Evidence shows that Italian and Spanish leather products, regarded as superior to Nigerian counterparts, are in various Nigerian markets and are often patronised by the rich class as they are expensive and durable. Most of the leather inputs used in making these foreign leather products come  from Nigeria’s North, according to research.
But Nnabugwu Osondu, secretary, Abia State Shoe, Bag, Belt and Trunk Box Association, told Real Sector Watch that players in the state could no longer buy animal skins from Northern Nigeria as traders in the region now prefer to sell same to Europeans and Asians where they make hard currency.
 “Animal skins from the North are often very good. But where we can no longer get them, we have now resolved to source them from other West African countries,” Osondu said.
“But the problem we also have is that even though we export leather to these foreign countries, getting their adhesives is not possible. We often resort to buying Chinese adhesives which are not as good as those of Europe,” he pointed out.  
Apart from leather, the Netherlands bought cocoa worth $472.3 million, just as Germany’s purchase amounted to $49.1 million. Spain bought the commodities worth $40.1 million from Nigeria.
Similarly, the 2014 data show that the $2.43 billion export value by end of the year was mostly made up of cocoa, raw hides, skin and leather, oil seeds, grains, plants, tobacco, aluminium, edible fruits and nuts, among others.
Nigeria prides itself as one of the world’s largest exporters of cocoa, but the commodity is often used in producing confectionery products, soft and alcoholic drinks as well as soap at the factories of other countries.
“These finished products are then imported into Nigeria,” said Ikechukwu Ibeabuchi, managing director of MD Services Limited, in an interview.
Over 50 percent of raw materials used in Nigerian manufacturing sector are imported. This informs why manufacturers were among the worst hit when the Central Bank of Nigeria, in a bid to save the economy, closed official foreign exchange windows and subsequently restricted 41 items from accessing local forex markets.
 “We have seen in the last few months that many companies source their foreign exchange from the parallel market,” said Paul Gbededo, CEO, Flour Mills of Nigeria plc and chairman of Food, Beverages and Tobacco Group of the Manufacturers Association of Nigeria, during this year’s annual general meeting (AGM) held in Lagos.
Analysts wonder why Nigeria exports what it needs at factories or why some value is still not added to some of the export products.
“Nigeria has spent so much time supplying primary products such as cocoa and rubber to the world,” said Imo Itsueli, former chairman of the Nigerian National Petroleum Corporation (NNPC), at a foreign policy dialogue organised by Lagos Chamber of Commerce and Industry last Thursday.
“This is even replicated on the oil sector, where attention is focused on crude.
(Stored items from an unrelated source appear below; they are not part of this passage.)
# Values estimated by a neural network for known or invented materials

When C14H8Zn2N2O10 (P21/c) is calculated with ML-r²SCAN+rVV10, the electron band mass is 10.2 m0.

We ran ML-r²SCAN+rVV10 on C24H31BN9Tl (R3m, #160) and found that its electron band mass is 5.0 m0.

We ran ML-r²SCAN on LiFeAlH6 (P312, #149) and found that its electron band mass is 1.01 m0.

When CuMgGaSe3 (P-1, #2) is calculated with ML-r²SCAN+rVV10, the electron band mass is 0.162 m0.

When BiAuS2 (P21/m, #11) is calculated with ML-r²SCAN, the electron band mass is 0.29 m0.

We ran ML-r²SCAN on TiTe3Mo3SeO23 (P21, #4) and found that its electron band mass is 2.65 m0.

We ran ML-r²SCAN+rVV10 on C9H9Cl2N3O3S (P-1, #2) and found that its electron band mass is 8.4 m0.

We ran ML-r²SCAN on Mg4ZnNiF12 (P21) and found that its electron band mass is 28 m0.

When C23H38N2O (C2, #5) is calculated with ML-r²SCAN+rVV10, the electron band mass is 5.6 m0.

When Rb3Sc2CrTe6 (C2/m, #12) is calculated with ML-r²SCAN+rVV10, the electron band mass is 2.11 m0.

When Sr24Sb9As3N4 (Aem2, #39) is calculated with ML-r²SCAN+rVV10, the electron band mass is 0.45 m0.

When C10H7NO2 (P-1) is calculated with ML-r²SCAN+rVV10, the electron band mass is 5.5 m0.

When CaUSi2O7 (C2, #5) is calculated with ML-r²SCAN+U, the electron band mass is 10.8 m0.

We ran ML-HSE06 with spin-orbit coupling where it matters, over all directions on C16H12N4S2 (P-1, #2) and found that its electron band mass is 4.0 m0.

When Ba3Mn2RuO9 (C2/m, #12) is calculated with ML-r²SCAN+U, the electron band mass is 6.3 m0.

We ran ML-r²SCAN+rVV10 on Ga2ZrF6 (C2/m) and found that its electron band mass is 0.96 m0.

We ran ML-r²SCAN+rVV10 on RbK2CdBr5 (I4/mcm, #140) and found that its electron band mass is 0.44 m0.

We ran ML-r²SCAN+rVV10 on CdSiAg2Au2Se5 (Cc) and found that its electron band mass is 0.245 m0.

When CdAs2(P2O7)2 (P-1, #2) is calculated with ML-r²SCAN+U, the electron band mass is 1.83 m0.

We ran ML-r²SCAN+U on Cs3Rb3Ti2F12 (Pmc21, #26) and found that its electron band mass is 23.9 m0.

We ran ML-r²SCAN+U on Ca3MoO6 (P-1, #2) and found that its electron band mass is 2.24 m0.

We ran ML-r²SCAN on Fr2Cs5Cd6F19 (Immm) and found that its electron band mass is 0.48 m0.

We ran ML-r²SCAN on KTeOF3 (P42/n, #86) and found that its electron band mass is 1.80 m0.

We ran ML-r²SCAN+rVV10 on Tl4IBr3 (Cmmm, #65) and found that its electron band mass is 0.31 m0.

We ran ML-r²SCAN+rVV10 on Ca2PAt (R-3m) and found that its electron band mass is 0.45 m0.

When Cs2K3NaGa6Br24 (P3m1) is calculated with ML-r²SCAN+rVV10, the electron band mass is 0.49 m0.

When BaH4I2O10·4H2O (C2/c) is calculated with ML-r²SCAN+rVV10, the electron band mass is 0.81 m0.

We ran ML-r²SCAN on ZrGe4O10 (P-1, #2) and found that its electron band mass is 0.38 m0.

We ran ML-r²SCAN+U+rVV10 on RbVCl3 (P63/mmc, #194) and found that its electron band mass is 6.6 m0.

When InCrWO6 (P42nm) is calculated with ML-r²SCAN+U, the electron band mass is 1.79 m0.

When Ge2RuI6O3 (P-43m, #215) is calculated with ML-r²SCAN+rVV10, the electron band mass is 0.89 m0.

We ran ML-r²SCAN+rVV10 on YBrCl2 (C2/m, #12) and found that its electron band mass is 1.36 m0.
formula  space group  case  functional  remark  result
VMo on amorphous HfO2  -  -  ML-r2SCAN  a learned potential made the glass  unrelaxed interfacial separation energy per unit area 2.98 J m⁻²
monoclinic K9Li3B4Sb8  No. 4  boron antisite on the antimony site (B_Sb)  ML-HSE06  further charges may be stable  E(0/-1) - E_VBM 1.09 eV
a-Si2Ta2O9/InGaSb2  -  -  ML-r2SCAN with hybrid band edges  a learned potential made the glass; this method failed a lab check  conduction band offset (CBO, barrier for electrons) 2.48 eV
Nb3Rh on GaN(10-10)  -  -  ML-r2SCAN  -  interface energy 1.24 J m⁻²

Properties predicted by machine learning for known or invented materials (not first-principles results)

| compound | symmetry | method | ionisation energy [eV] |
|---|---|---|---|
| tetragonal Se₄SiZn₂(112) slab | I4̄2m, #121 | ML-r²SCAN+rVV10 | 6.10 |
| orthorhombic CrN₄Zn₃(120) slab | Pmn2₁, #31 | ML-r²SCAN | 5.30 |
| triclinic CaH₆LiRh(011) slab | P1̄, #2 | ML-r²SCAN+rVV10 | 5.75 |
| orthorhombic F₈HfLi₄(111) slab | Pnma, #62 | ML-r²SCAN | 8.61 |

| compound | symmetry | theory | electrical resistivity at 300 K [μΩ·cm] |
|---|---|---|---|
| Nd₂Te | I4/mmm | ML-r²SCAN | 41.5 |
| IrLaGe | P2₁3 | ML-PBEsol with spin–orbit coupling | 86 |
| AuIr₂Zn₄Ti₈ | Cmce | ML-r²SCAN | 97 |
| Ta6Tl12In3Ga2Bi9 | P-6m2 | ML-r²SCAN | 113 |
| InTi₂B₂ | P-6m2 | ML-GGA-PBEsol | 12.6 |
| SnRuPr | P-42m | ML-r²SCAN | 103 |
| Pd₅Ni₂Y₃La₁₇ | C2/m | ML-r²SCAN | 229 |
| Rh₆Pd₅Ir₉Ga₂₀ | C2 | ML-r²SCAN | 29.2 |
| TiBi | P4/nmm | ML-r²SCAN | 34.8 |
| Zr2Al | I4/mmm | ML-r²SCAN | 37.5 |
| Cu₂CeSi₂ | P3m1 | ML-r²SCAN | 33.1 |
| TaTiTbN₄ | Cmc2₁ | ML-r²SCAN | 72 |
# Learned estimates of DFT results for materials that may not exist

Formula, Symmetry, Case, Method, Remark, Result
NiAl(110)/α-cristobalite-structured SiO2(001), -, -, ML-r²SCAN+rVV10 with HSE06 band edges, -, n-type Schottky barrier height 3.21 eV
amorphous Si0.6Sr0.4O0.97P0.42 on 4H-SiC, -, -, ML-r²SCAN with hybrid band edges, a learned potential made the glass; this method failed a lab check, conduction band offset (Si0.6Sr0.4O0.97P0.42 relative to 4H-SiC) 1.58 eV
orthorhombic C10H8CdCl2N2, #50, -, ML-r²SCAN+rVV10, -, mh 2.92 m_e
"orthorhombic PbZrO3(001) deposited on rhombohedral B6P(10-11), fit 3", -, -, ML-r²SCAN+rVV10 with HSE06 band edges, -, valence-band offset (PbZrO3 minus B6P) -0.94 eV
orthorhombic Sm4HoCdRhO12, #74, -, "ML-r²SCAN, quasi-harmonic to first order", -, αV/3 at 300 K (r2SCAN) 8.6 ×10⁻⁶ K⁻¹
YGaO3, P63/mmc, (20-21) surface, ML-DFT-r2SCAN, -, IP 6.05 eV
rhombohedral indium gallium oxide In31GaO48, #146, -, ML-DFT-HSE06, -, estimated band gap Eg 2.64 eV
(102)-oriented tetragonal magnesium palladium arsenide MgPd5As surface, #123, -, ML-DFT-r2SCAN, -, ΔE_F* (r2SCAN) -0.71 eV
monoclinic Cu2ZnTiLa2O6, #12, -, ML-r²SCAN+U, -, bulk elastic modulus 132 GPa
Bi2Te2S, R-3m, S on Bi's site, ML-DD-RSH-CAM, further charges may be stable, acceptor ionization energy (0/−) 0.34 eV
K3Li3As2, R-3m, -, ML-r²SCAN+rVV10, -, me* 0.223 m_e
R3m Sb2TeSe2(0001) on R-3m Bi2Se3(0001), -, -, ML-r²SCAN+rVV10, this method failed a lab check, separation work 0.30 J/m²
(021)-oriented monoclinic CdSnSbAs surface, #9, -, ML-r²SCAN+rVV10, -, surface formation energy 0.62 J/m²
triclinic C14H20O6, #2, "H_i, in the growth limit that most favours this defect", ML-r²SCAN with HSE06 band edges, further charges may be stable, E_form (EF at midgap) 1.52 eV
orthorhombic Rb3Na2Hg9 intermetallic, #71, (011) surface, ML-DFT-r2SCAN, -, surface formation energy 0.26 J/m²
trigonal Li6Th3ReNi4Rh6, #149, -, ML-DFT-r2SCAN, -, estimated band gap Eg 0.00 eV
Surrogate-model predictions for possibly hypothetical materials (not calculations).

compound	symmetry	theory	remark	result
Mg2AlTl3Rh2F16	Pnc2	ML-r2SCAN	-	vt 2.0 km s⁻¹
Al-Zr-Ir compound AlZrIr2	P4/mmm	ML-r2SCAN	-	localised surface plasmon Q factor (−ε1/ε2) for 633 nm light 0.0
Mg-Zr-Zn compound Mg2Zr2Zn3	R-3m	ML-r2SCAN	-	elastic tensor component C11 146 GPa
La-Au-Sn compound La3AuSn3	C2/m	ML-r2SCAN	-	absorptance averaged over the solar spectrum in the opaque limit 50 %
C14H11NO3S	P-1	ML-r²SCAN+rVV10	-	mdh* 9 m_e
a-GeSiTe (atomic ratio Ge:Si:Te = 42:27:31)	-	ML-r²SCAN+rVV10	a learned potential made the glass	mean coordination number (MCN) 3
K2Pd(SH)6	P-3	ML-r²SCAN+SOC	-	spin-orbit-induced spin splitting in the valence band 0.0 meV
barium indium lanthanum sulfide Ba2InLaS5	Pnma	ML-r²SCAN+rVV10	-	electron effective mass along c 0.7 m_e
SnPa2S7O2	Ibam	ML-r²SCAN+rVV10 shifted to the HSE06 gap	-	direct absorption onset at α = 1 μm⁻¹ 1.8 eV
Ba3CaGa2Au4	P3m1	ML-r2SCAN	-	B/G 3.5
In2GeCl8	C2/m	ML-r²SCAN+rVV10	-	cohesive energy of the solid 3.0 eV per atom
caesium selenide	Fm-3m	ML-r2SCAN	-	highest long-wavelength LO phonon frequency ωLO 129 cm⁻¹
Nb2Hf4GeP3	Cmmm	ML-r2SCAN	-	elastic tensor component C12 106 GPa
Pd2Mn8Ti2Ca4Ba8O35	P1	ML-r²SCAN+U	-	effective hole mass along the crystallographic c axis 4 m_e
Ba-Ag-Au compound Ba3Ag2Au2	C2/m	ML-r2SCAN	-	density of states at the Fermi level 0.56 per eV per atom
Rb2TiTeO6	R3	ML-r²SCAN shifted to the HSE06 gap	-	ordinary refractive index at 589 nm 1.9
La3HfGe3B3O17	R3c	ML-r2SCAN	-	DOS-weighted average phonon frequency ωav 456 cm⁻¹
a-In23.4Zn12.6Mg4.3Ga3O56.6	-	ML-r²SCAN+rVV10	a learned potential made the glass	avg. bond length 2.09 angstrom
Y-Ga-Mg compound Y3Ga2Mg2	Immm	ML-r2SCAN	-	D_calc 4.4 g cm⁻³
LiZn2GeO4	P-6m2	ML-r2SCAN	-	interband part of Im ε(ω) at a photon energy of 0.75 eV 0.49
Co-Ir-Ag compound Co4Ir5Ag	P4/mmm	ML-r2SCAN	probably metallic, and in good metals electrons carry most of the heat	minimum lattice thermal conductivity 1.0 W/(m K)
AlY8Ca6Si10Ge5	I-4	ML-r2SCAN	-	interband part of Im ε(ω) at a photon energy of 0.5 eV 32
FeNa6Br6F2	Fm-3m	ML-r²SCAN+U+rVV10	-	energy of the next same-spin conduction band above the lowest conduction band 0.1 eV
ordered Cs1.5K1.5NpF8	P1	ML-r²SCAN shifted to the HSE06 gap	-	real part of the complex refractive index at 589 nm 1.5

1. V2AlC(10-10) [P63/mmc]/B(10-11) [R-3m] contact: ML-r²SCAN+rVV10 with HSE06 band edges (remark: this method failed a lab check) φ_Bn 1.35 eV
2. NiAl(110) [Pm-3m]/CuI(110) [F-43m] contact: ML-r²SCAN+rVV10 with HSE06 band edges (remark: this method failed a lab check) φ_Bn 1.66 eV
3. P63/mmc Ti(0001) on Fm-3m Na2O(111): ML-r²SCAN+rVV10 with HSE06 band edges (remark: this method failed a lab check) φ_Bn 2.30 eV
4. NbSe2(0001) [P63/mmc]/Te(10-10) [P3121] contact: ML-r²SCAN+rVV10 with HSE06 band edges (remark: this method failed a lab check) φ_Bn 0.57 eV
5. TiGa3(112) [I4/mmm]/Te(10-10) [P3121] contact: ML-r²SCAN+rVV10 with HSE06 band edges (remark: this method failed a lab check) φ_Bn 0.30 eV
6. SiTe2(0001) [P-3m1]/LiH(100) [Fm-3m] contact: ML-r²SCAN+rVV10 with HSE06 band edges (remark: this method failed a lab check) φ_Bn 3.48 eV
7. Nb5B6(010) [Cmmm]/AlP(110) [F-43m] contact: ML-r²SCAN+rVV10 with HSE06 band edges (remark: this method failed a lab check) φ_Bn 0.84 eV
8. Fd-3m YPt2(110) on P-1 HfZrO4(001) [baddeleyite (001)]: ML-r²SCAN+rVV10 with HSE06 band edges (remark: this method failed a lab check) φ_Bn 1.34 eV
9. Zr5Te6(10-11) [P-3m1]/MgV2O6(001) [C2/m] contact: ML-r²SCAN+rVV10 with HSE06 band edges (remark: this method failed a lab check) φ_Bn 0.49 eV
10. P63/mmc Tb(0001) on Pm-3m BaSnO3(100): ML-r²SCAN+rVV10 with HSE06 band edges (remark: this method failed a lab check; 4f levels left out) φ_Bn -0.92 eV
11. Fm-3m ScSb(100) on R-3m CuAlO2(01-12): ML-r²SCAN+rVV10 with HSE06 band edges (remark: this method failed a lab check) φ_Bn 1.33 eV
12. I4/mmm In(101) on F-43m GaAs(111)A, fit 3: ML-r²SCAN+rVV10 with HSE06 band edges (remark: this method failed a lab check) φ_Bn 0.82 eV
13. NbSi2(10-10) [P6222]/SrSnO3(010) [Pnma] contact: ML-r²SCAN+rVV10 with HSE06 band edges (remark: this method failed a lab check) φ_Bn 0.14 eV
14. IrO2(100) [P42/mnm]/CaCd2As2(0001) [P-3m1] contact: ML-r²SCAN+rVV10 with HSE06 band edges (remark: this method failed a lab check) φ_Bn 0.65 eV
15. TiIr3(100) [Pm-3m]/CaO(100) [Fm-3m] contact: ML-r²SCAN+rVV10 with HSE06 band edges (remark: this method failed a lab check) φ_Bn 1.95 eV
16. TiGa3(112) [I4/mmm]/Gd3BiO3(100) [C2/m] contact: ML-r²SCAN+rVV10 with HSE06 band edges (remark: this method failed a lab check; 4f levels left out) φ_Bn 0.94 eV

Estimates, from a fitted model

For each compound: ML-estimated formation enthalpy [eV/atom]; ML-estimated modulus of compression [GPa]; ML-estimated melting point [kelvin]
Ag₂₄FeGe₃S₂₁Sc -0.31 55 1058
Cd₃H₂C₁₂ 0.40 36.5 907
FH₂ -1.0 5.3 117
BiCl₆Fe -1.0 16.5 585
BrMoSe -0.78 49.1 1297
FInSb₂Se₄ -0.67 31.5 882
Ag₇NbRu₃S₁₂ -0.38 41.4 1128
Cu₂Sr -0.06 48.9 958
Cd₂Cl₆Mn -1.4 25.9 793
AgMg₂ (P4/nmm, tetragonal) -0.14 51 865
Ce₂Ni₁₇ -0.21 162 1546
AsBi -0.04 44.3 716
Hf₂Pt -0.9 166 2323
Hf5Si3 -0.8 146 2824
Be₅Zn -0.05 107 1458
HfLi₈O₆ -2.5 90 1602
ReHfO5 (C2/c)
functional: ML-HSE06
electronic permittivity: 5.63

Y4MnOS6 (P6_3mc, No. 186)
functional: ML-r2SCAN
electronic permittivity by r2SCAN: 6.85

Sr2Y2Al3TaO12 (P1, No. 1)
functional: ML-HSE06
electronic permittivity: 3.79

BeP2 (beryllium diphosphide) (Pna2_1, No. 33)
functional: ML-r2SCAN
electronic permittivity by r2SCAN: 8.5

Na6ZrGe6Se19 (P2_13, No. 198)
functional: ML-HSE06
electronic permittivity: 5.67

VSb5Te7O3 (P3c1, No. 158)
functional: ML-r2SCAN
electronic permittivity by r2SCAN: 20.1

Ga2SiTe (I-42d, No. 122)
functional: ML-HSE06+D3
electronic permittivity: 11.5

SO (sulfur monoxide) (P2_12_12_1, No. 19)
functional: ML-r2SCAN
electronic permittivity by r2SCAN: 3.40

Ba3As4 (Fdd2)
functional: ML-r2SCAN
electronic permittivity by r2SCAN: 9.6

Ba2V3GaSnSbO14 (P4/nmm, No. 129)
functional: ML-HSE06
electronic permittivity: 3.81

ScNbO4 (I41/a)
functional: ML-HSE06, on the structure from r2SCAN
electronic permittivity: 4.80

Mg2SiO4 (magnesium orthosilicate) (P-3m1, No. 164)
functional: ML-HSE06
electronic permittivity: 2.70

Nb2WMo2O14 (C2/m, No. 12)
functional: ML-HSE06
electronic permittivity: 4.72

ZrMn6Ge4O19 (I41/a)
functional: ML-HSE06
electronic permittivity: 4.65

NaCN2H (sodium hydrogen cyanamide) (Pbcm, No. 57)
functional: ML-HSE06
electronic permittivity: 2.48

Sr4TiGe3O12 (P2_1/c, No. 14)
functional: ML-HSE06
electronic permittivity: 3.41

Zn2Sn3O8 (P4_332, No. 212)
functional: ML-HSE06
electronic permittivity: 3.61

CsLaSiS4 (P212121)
functional: ML-HSE06
electronic permittivity: 4.20

Ra3Y4Zn6W2O21 (R32, No. 155)
functional: ML-HSE06
electronic permittivity: 3.84

Li2Nb4O11 (R-3c)
functional: ML-HSE06
electronic permittivity: 4.98

TlGdTi2O6 (Pmn2_1, No. 31)
functional: ML-HSE06, on the structure from r2SCAN
electronic permittivity in HSE06: 5.65

NaCoGe2O6 (Cm, No. 8)
functional: ML-r2SCAN+U and HSE06
electronic permittivity: 3.52

NiVO2 (Fd-3m)
functional: ML-HSE06
electronic permittivity: 6.37

CrSnPdO6 (P4_2nm, No. 102)
functional: ML-PBEsol+U
electronic permittivity: 11.5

Estimates, from a fitted model

Columns: ML-estimated bulk modulus [GPa]; ML-estimated enthalpy of formation ΔH_f [eV/atom]; ML-estimated volume per atom [Å³]; ML-estimated shear modulus [GPa]; ML-estimated coefficient of thermal expansion [10⁻⁶/K]
CeAs5O14 60 -1.8 13.53 34.2 7.8
Ba3MoTa0.04Nb0.96O8.5 69 -3.0 15.26 38.8 13.0
Mn(SN)2 27.2 0.07 17.61 17.2 17.1
NiV2O4 176 -2.2 10.29 57 9.0
Y2ZnSiMo3O15 106 -2.6 13.08 38.1 7.5
Cr0.47Te0.53 51 -0.38 22.3 23.0 7.6
Ni4Sb2.8Sn9.2 85 -0.22 21.8 38.7 14.4
Ti3Al1.089Mg0.011C1.8 159 -0.8 13.01 122 8.7
SiI4O12 39.4 -0.70 14.57 22.8 23.3
Im-3m Fe0.95Al0.05 156 -0.01 11.95 78 11.8
Ga0.44Ge0.56 65 -0.03 20.7 38.7 13.0
gadolinium ditelluride 60 -1.3 29.3 28.1 14.8
Co2Pt4Ge7 163 -0.38 15.47 61 12.6
Ru0.9Pt0.1 312 -0.01 13.77 178 7.0
SnK2S2Cl8 11.8 -1.2 28.7 5.8 36.4
In2SrCe2O7 138 -3.0 14.42 61 10.4
NbPO4 60 -2.7 12.68 44.3 11.1
Mn2AgSbPd3O11 181 -1.1 11.12 60 8.0
P-3m1 Zn2KP2 44.0 -0.51 21.1 28.9 21.1
VZn3Pd3 144 -0.41 14.45 56 14.6
AgInSi2O6 121 -2.4 12.17 52 6.4
C2Nd2O7 98 -2.8 12.26 43.0 17.1
Zr3Si0.3Ge0.7C2 167 -1.0 15.03 116 8.0
CdH12C4Se4N6O2 12.4 -0.30 13.12 6.3 25.6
Q: What does ML-r2SCAN give for the (010) surface of TiSnO4 (space group Cmmm) (from the bulk band edges)?
A: The ionization energy is 7.60 eV.

Q: What does ML-r2SCAN+U on a learned potential's paths give for O_i migration in CoAlO3 (space group R32) (ion charge: -2, path: the easiest)?
A: The migration energy barrier is 0.93 eV.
Properties predicted by machine learning for known or invented materials

ML-r2SCAN run on Pd26Sn18Ni3Zn9Ca12 (P4/mmm) finished: Im ε_inter at ħω = 5 eV = 5.93
ML-r2SCAN run on In21Th8Y7 (R-3m) finished: Im ε_inter at ħω = 5 eV = 7.41
ML-r2SCAN run on Fe3Mo5 (P2/m) finished: Im ε_inter at ħω = 5 eV = 14.2
ML-r2SCAN run on Ru2FeGaLa5N3 (C222) finished: Im ε_inter at ħω = 5 eV = 6.72
ML-r2SCAN run on BaLaNiAs2Pd (P-31c) finished: Im ε_inter at ħω = 5 eV = 7.10
ML-r2SCAN run on ThNb2In2Co2Cu3 (P4mm) finished: Im ε_inter at ħω = 5 eV = 9.8
ML-r2SCAN run on ScIr2B2C (I4/mmm) finished: Im ε_inter at ħω = 5 eV = 7.77
ML-r2SCAN run on Al2Ga7Zn2 (C2/c) finished: Im ε_inter at ħω = 5 eV = 2.18
ML-r2SCAN run on CuIrNiSr (R3m) finished: Im ε_inter at ħω = 5 eV = 4.68
ML-r2SCAN run on Cu4SrAs3 (P4/mmm) finished: Im ε_inter at ħω = 5 eV = 8.06
ML-r2SCAN run on Ru8YLa3 (R3m) finished: Im ε_inter at ħω = 5 eV = 9.3
ML-r2SCAN run on La2ScRh3Si4 (P-4m2) finished: Im ε_inter at ħω = 5 eV = 8.11
ML-r2SCAN run on ordered Sr0.5Ca0.5Ir (Amm2) finished: Im ε_inter at ħω = 5 eV = 6.34
ML-r2SCAN run on Ir4SrSi2 (P42/mnm) finished: Im ε_inter at ħω = 5 eV = 7.38
ML-r2SCAN run on TiNiAs (P-43m) finished: Im ε_inter at ħω = 5 eV = 9.6
ML-r2SCAN run on Mn5Al2Si3 (Cmmm) finished: Im ε_inter at ħω = 5 eV = 11.9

Predictions of a model fitted to DFT.

| Compound | Space group | Theory | Remark | Maximum zone-center phonon frequency (no LO-TO splitting) [cm^-1] |
|---|---|---|---|---|
| monoclinic TiCrYCaO6 | Pc, no. 7 | ML-r2SCAN+U | without LO-TO splitting | 758 |
| spinel CdDy2S4 | - | ML-r2SCAN+rVV10 | without LO-TO splitting | 335 |
| hexagonal Cr4NiCuSe8 | P-6m2, no. 187 | ML-r2SCAN | without LO-TO splitting | 286 |
| monoclinic ZrScSrN3 | C2/c, no. 15 | ML-r2SCANh | without LO-TO splitting | 745 |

# A fitted model's guesses for materials that may not exist

- AuPd$_{2}$Al in P4/mmm, #123: ML-r2SCAN meta-GGA v$_{l}$ 4.61 km/s
- Ga$_{2}$Mo$_{3}$NiC$_{2}$ in P3m1, #156: ML-r2SCAN meta-GGA v$_{l}$ 6.42 km/s
- Al$_{2}$Sr$_{6}$O in P2$_{1}$/c, #14: ML-r2SCAN meta-GGA v$_{l}$ 3.64 km/s
- Co$_{7}$Zn in C2/m, #12: ML-r2SCAN meta-GGA v$_{l}$ 5.81 km/s
- Cr$_{7}$Ta$_{2}$Ti$_{3}$ in Immm, #71: ML-r2SCAN meta-GGA v$_{l}$ 5.44 km/s
- Zn$_{7}$IrLa$_{2}$ in P$\bar{4}$m2, #115: ML-r2SCAN meta-GGA v$_{l}$ 3.71 km/s
- Te$_{5}$InGa$_{2}$ in I4/mcm, #140: ML-r2SCAN meta-GGA v$_{l}$ 2.74 km/s
- YNdS$_{2}$ in R3m, #160: ML-r²SCAN+rVV10 v$_{l}$ 5.48 km/s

1. amorphous Sb₀.₀₆Te₀.₄₁S₀.₅₃: ML-r2SCAN+rVV10 (remark: a learned potential made the glass) elastic modulus 17 GPa
2. amorphous Te₀.₈₇Si₀.₁₃O₂: ML-r2SCAN+rVV10 (remark: a learned potential made the glass) elastic modulus 47 GPa
3. amorphous Si80Zr17Ni3 oxide: ML-r2SCAN+rVV10 (remark: a learned potential made the glass) elastic modulus 67 GPa
4. amorphous Si58C42 oxynitride with 6% N: ML-r2SCAN+rVV10 (remark: a learned potential made the glass) elastic modulus 54 GPa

Within ML-HSE06, a H interstitial defect in CoP₂ in P2₁/c (remark: further charges may be stable) is found to have a transition level above valence band (+1/0) of 0.65 eV.
MoMgSn(21̄1̄1) in P3₂12 was studied in ML-RPBE, where its adsorption energy of H by RPBE equals -0.70 eV.
Within ML-r²SCAN+rVV10, the interface between CuAu(101) and CaTiO₃(001) (orthorhombic perovskite structure) (remark: this method failed a lab check) is found to have a work of separation of 0.85 J/m².
Within ML-HSE06 + SOC, InₓGa₁₋ₓAs (x = 0.9375)/InAs₁₋ₓSbₓ (x = 0.1875), strained to InAs (001) (remark: this method failed a lab check) is found to have an electron barrier from the first layer into the second of 0.04 eV.
amorphous Ge0.9In0.1O1.95 on SiGe3 was studied in ML-r²SCAN with hybrid band edges (remark: a learned potential made the glass; this method failed a lab check), where its electron barrier equals 0.70 eV.
KAg₂VO₄ in I4̄2m was studied in ML-r²SCAN, where its electronic permittivity by r2SCAN equals 4.23.
Within ML-r²SCAN, Na3La4Hg8 in R3 is found to have a formation energy of -0.45 eV/atom.
RbSnPS₄ in P2₁/m was studied in ML-r²SCAN+rVV10, where its formation energy equals -0.72 eV/atom.
Within ML-r²SCAN+rVV10, a-Hf-Ca-B-O (cation ratio Hf:Ca:B = 53:26:21) (remark: a learned potential made the glass) is found to have a Young's modulus of 106 GPa.
a-Ga-Al-Ta-O (cation ratio Ga:Al:Ta = 48:32:20) was studied in ML-r²SCAN (remark: a learned potential made the glass), where its static dielectric constant equals 11.4.
amorphous Si/Ti-doped Al₂O₃ (14 cation % Si and 7 cation % Ti) was studied in ML-r²SCAN (remark: a learned potential made the glass), where its predicted gap with tail states equals 3.23 eV.
β-AlInₓGa₁₋ₓO₃ (x = 0.25)/β-AlGaO₃, strained to β-Al₁.₂₅Ga₀.₇₅O₃ (010) was studied in an ML model of a dielectric-dependent hybrid + SOC (remark: this method failed a lab check), where its electron barrier from the first layer into the second equals 0.58 eV.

If we focus our energy on refined products, our impact on international trade policy will change,” Itsueli said.
Experts say Nigeria’s bargaining power in the international market is low owing to its poor global trade contribution, caused by infinitesimal capacity of its local manufacturing. They add that manufacturers rush to obtain raw materials from abroad owing to issues regarding shortage and poor quality. They, however, say the Federal Government must pay attention to the domestic industrial sector for the country to spike its productive capacity.
‘Nigeria can quite enjoy a more visible profile internationally if and only if it can get its acts together by strengthening its industrial production base, spiral its power generation capacity, enhance its transmission and distribution, improve its education and health care delivery and close  the gap between material production and consumption,” said Akin Oyebode, professor of international law and jurisprudence, at the foreign policy dialogue.